Rep. Sheila Jackson Lee (D-Texas) “also said the Super Bowl is a great time for ‘fellowship’ with family members.
“That is why I’m so disappointed with the Pepsi advertisement that showed a demeaning role for African American women, in an ad that showed a can being thrown and being utilized to wound someone else or hit someone else,” she said.
“I think that we can come together in a much better way, sell Pepsi, and as well talk about good nutrition,” she said. “But, frankly, I consider this insulting, and so did many other women of all colors.”
Let’s ask Rep. Jackson Lee three questions:
Question #1. Would you have spoken up if the Pepsi-can thrower had been the man?
Answer: Yes, likely — but you probably would have complained not that the ad demeans black men, but that it promotes violence against women (which is exactly what millions of feminists would have screamed immediately).

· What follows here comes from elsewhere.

First-principles data

Within r2SCAN+rVV10, BaYMnTe4 (P21/m) is found to have a mean Bader charge (Ba) of 1.41 e, a mean Bader charge (Y) of 1.86 e, a mean Bader charge (Mn) of 0.85 e and a mean Bader charge (Te) of -1.03 e.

Question #2. That being the case, why didn’t you complain that the ad promotes women’s violence against men, as do the countless ads and sitcoms that depict women slapping, kicking the groins of, shoving, hurling objects at, scolding, and insulting men, often in front of their children?
Answer: What happens to men is not one of your feminist concerns.
Question #3. If it’s racist for an ad to show a black woman trying to commit violence against her husband or boyfriend, what is it when hundreds of ads yearly depict, as stated above, a white woman slapping, shoving, kicking, scolding, insulting, throwing something at her husband or boyfriend?
Answer: It’s called sexism — antimale sexism.